Walking challenge: Bishop of Bermuda Nicholas Dill

Bishop of Bermuda Nick Dill will undertake his own “End-to-End” event tomorrow when he will walk from Somerset to St George’s, passing every Anglican Church on the way.

Joined by other Anglicans, he plans to set off from St James’s Church in Sandys and complete the walk at St Peter’s Church in St George’s.

The event is taking place in partnership with the Church of England and other members of the Anglican communion worldwide in response to a call from the Archbishop of Canterbury and York for a “wave of prayer” to flood the nation on the run up to the day of Pentecost, explained Bishop Dill.

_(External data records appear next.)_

Calculated properties

BaSrPdAg in F-43m by HISS → lowest optical phonon at the zone centre (negative if imaginary) 41.37 cm⁻¹
rhombohedral CuAl4 in R-3m by PET-OMat-S (machine-learned potential) → elastic constant C44 29.14 GPa, Poisson's ratio (Hill average) 0.359, longitudinal speed of sound in a polycrystal 5.778 km/s, transverse speed of sound in a polycrystal 2.706 km/s, elastic Debye temperature 365.6 K
YPdAg4 in R3m by HSE06 → formation energy -0.33 eV/atom
monoclinic RbPbSbBr4Cl2 in C2 by vdW-DF3-opt1 → volume 36.5 Å³/atom
monoclinic La2Hf2O7 in C2/m by r2SCAN+D3(BJ)-ATM → formation energy -3.69 eV/atom
WPd2 in Immm by r²SCAN → density 14.81 g/cm³, mean distance to the nearest neighbour 2.723 Å, lattice constant a 2.753 Å, lattice constant b 3.938 Å, lattice constant c 8.206 Å, mean distance from the W site to its 12 nearest neighbours 2.756 Å
monoclinic Al3GaO6 in Pc, -2% uniaxial strain along [010] by r²SCAN → lattice constant a 4.855 Å, lattice constant b 4.878 Å, lattice constant c 8.636 Å, density 4.831 g/cm³, mean distance to the nearest neighbour 1.863 Å, shortest distance from O to its first shell of neighbours 1.830 Å
orthorhombic CrB, +1.2% shear strain between [100] and [010] by r²SCAN → density of states within about 0.2 eV of the Fermi level 0.605 states/eV per atom, mean Fermi velocity 3.620 10⁵ m/s, energy relative to the unstrained cell 0.889 meV/atom, shear stress 2.876 GPa
rhombohedral Mg2Pb3S3Se2 in R-3m, -1% biaxial strain in the (10-10) plane by HSE06 → strain normal to the (10-10) plane 0.946 %
ZnSnCl6 in R-3 by HSE06 → mean electron effective mass 0.53 m_e
rhombohedral Pb4HgSe2Te3 in R3m by PBEsol → mean electron effective mass 0.17 m_e
K2PdF3Cl in Amm2 by PBEsol → volume 19.7 Å³/atom
trigonal NaGaSbH in P3m1 by TASK → mean electron effective mass 0.26 m_e
Ag7In in Fm-3m by PBEsol → theoretical band gap 0.00 eV
Sn3Se4 in Pbam by PBEsol → elastic Debye temperature 194.0 K
trigonal NbTiPtSe6 in P3m1 by rVV10 → theoretical band gap 0.00 eV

Calculated properties

Task: estimate the r²SCAN+D3(BJ) result for InGaSTe (P1).
Answer: mean atomic volume 28.1 Å3/atom

Q: What does DFT (r2SCAN) give for BaMg$_{2}$Sb$_{2}$ (I4/mmm)?
A: The mean atomic volume is 31.0 Å3/atom.
In experiments on BaMg2Sb2 (P-3m1), the volume is 31.92 Å³/atom (diffraction).

Q: What does DFT (r2SCAN) give for FeCu$_{4}$S$_{4}$ (I$\bar{4}$2m)?
A: The mean atomic volume is 16.6 Å3/atom.

Q: What does DFT (PBEsol) give for Cd2MnS3 (P63mc) (+2% biaxial strain in the (11-20) plane) (remark: not the ground state)?
A: The mean atomic volume is 23.9 Å3/atom.

Q: What does MACE-MPA-0 (machine-learned potential) give for TiZrCGe (P-6m2)?
A: The mean atomic volume is 14.9 Å3/atom.

Q: What does LAK give for Zr2Cu2Si2AsP (P4mm)?
A: The mean atomic volume is 16.1 Å3/atom.

Q: What does DFT (PBEsol) give for ScTi (Pmma)?
A: The mean atomic volume is 19.8 Å3/atom.

Q: What does DFT (LDA) give for Mg$_{2}$Si (P6$_{3}$/mmc)?
A: The mean atomic volume is 19.3 Å3/atom.
As measured, Mg2Si (Fm-3m) has a volume of 21.22 Å³/atom (diffraction).

Q: What does hybrid DFT (HSE06) give for Pb$_{2}$Ge$_{2}$STe$_{3}$ (R3m) (+2.4% biaxial strain parallel to (0001))?
A: The mean atomic volume is 29.9 Å3/atom.

Q: What does DFT (LDA) give for NiAgPb4 (P4/mmm)?
A: The mean atomic volume is 24.3 Å3/atom.

Q: What does DFT (PBEsol) give for A15 Nb?
A: The mean atomic volume is 18.0 Å3/atom.
Measurements on Nb (Im-3m) find a volume of 17.98 Å³/atom (diffraction).

Task: estimate the r²SCAN+D3(BJ)-ATM result for ScGaO3 (R32).
Answer: mean atomic volume 10.6 Å3/atom

Task: estimate the PET-OMAD-S (machine-learned potential) result for Na$_{2}$CuSbS$_{4}$ (I$\bar{4}$2m).
Answer: mean atomic volume 24.0 Å3/atom

Q: What does DFT (PBEsol) give for KSc2NbO6 (R3)?
A: The mean atomic volume is 12.6 Å3/atom.

Task: estimate the PET-MAD-S 1.6+D3(BJ) (machine-learned potential) result for Zn$_{2}$CdAl$_{3}$Bi$_{3}$Te$_{3}$ (Cm).
Answer: mean atomic volume 31.0 Å3/atom

Task: estimate the PET-MAD-S 1.6 (machine-learned potential) result for Mo2RhAl9 (P312).
Answer: mean atomic volume 15.0 Å3/atom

“Called Thy Kingdom Come, it is drawn from Jesus’s model prayer,” he said.

“The Archbishop says of the Lord’s prayer that it is impossible to overestimate the power of this prayer — reassuring enough to be on the lips of the dying; dangerous enough to be banned from cinemas; famous enough to be spoken each day by billions of people in thousands of languages, yet intimate enough to draw us closer into a relationship with Jesus Christ; simple enough to be memorised by small children and yet profound enough to sustain a whole lifetime.

“Each parish has been invited to hold special prayer meetings, 24/7 prayer and other similar gatherings.

“Each person is invited to wear or carry a piece of kite string knotted with five knots to represent five people they undertake to pray for during the week and beyond.”

On Sunday at 4pm there will be an open united service of Prayer and Praise at the Cathedral of the Most Holy Trinity in Hamilton. Encouraging those to join him on the walk, which will start at 8am, the Bishop is asking them to pray for three things as they walk — “that every individual Christian should be renewed in their personal faith so that the love of God infuses their daily lives and work and their own personal relationship with God; secondly that all those that we meet, are close to or work among, would see something of Jesus in us that draws them closer towards his love and saving purposes and bring about transformation in their lives; and thirdly, to pray for the church that it may be so full of the life and joy of Christ that it overflows with the reality of Jesus wherever that leads.”

The aim is to reach the Cathedral for a prayer service at lunch time and to reach St Peter’s by 6pm for a final service.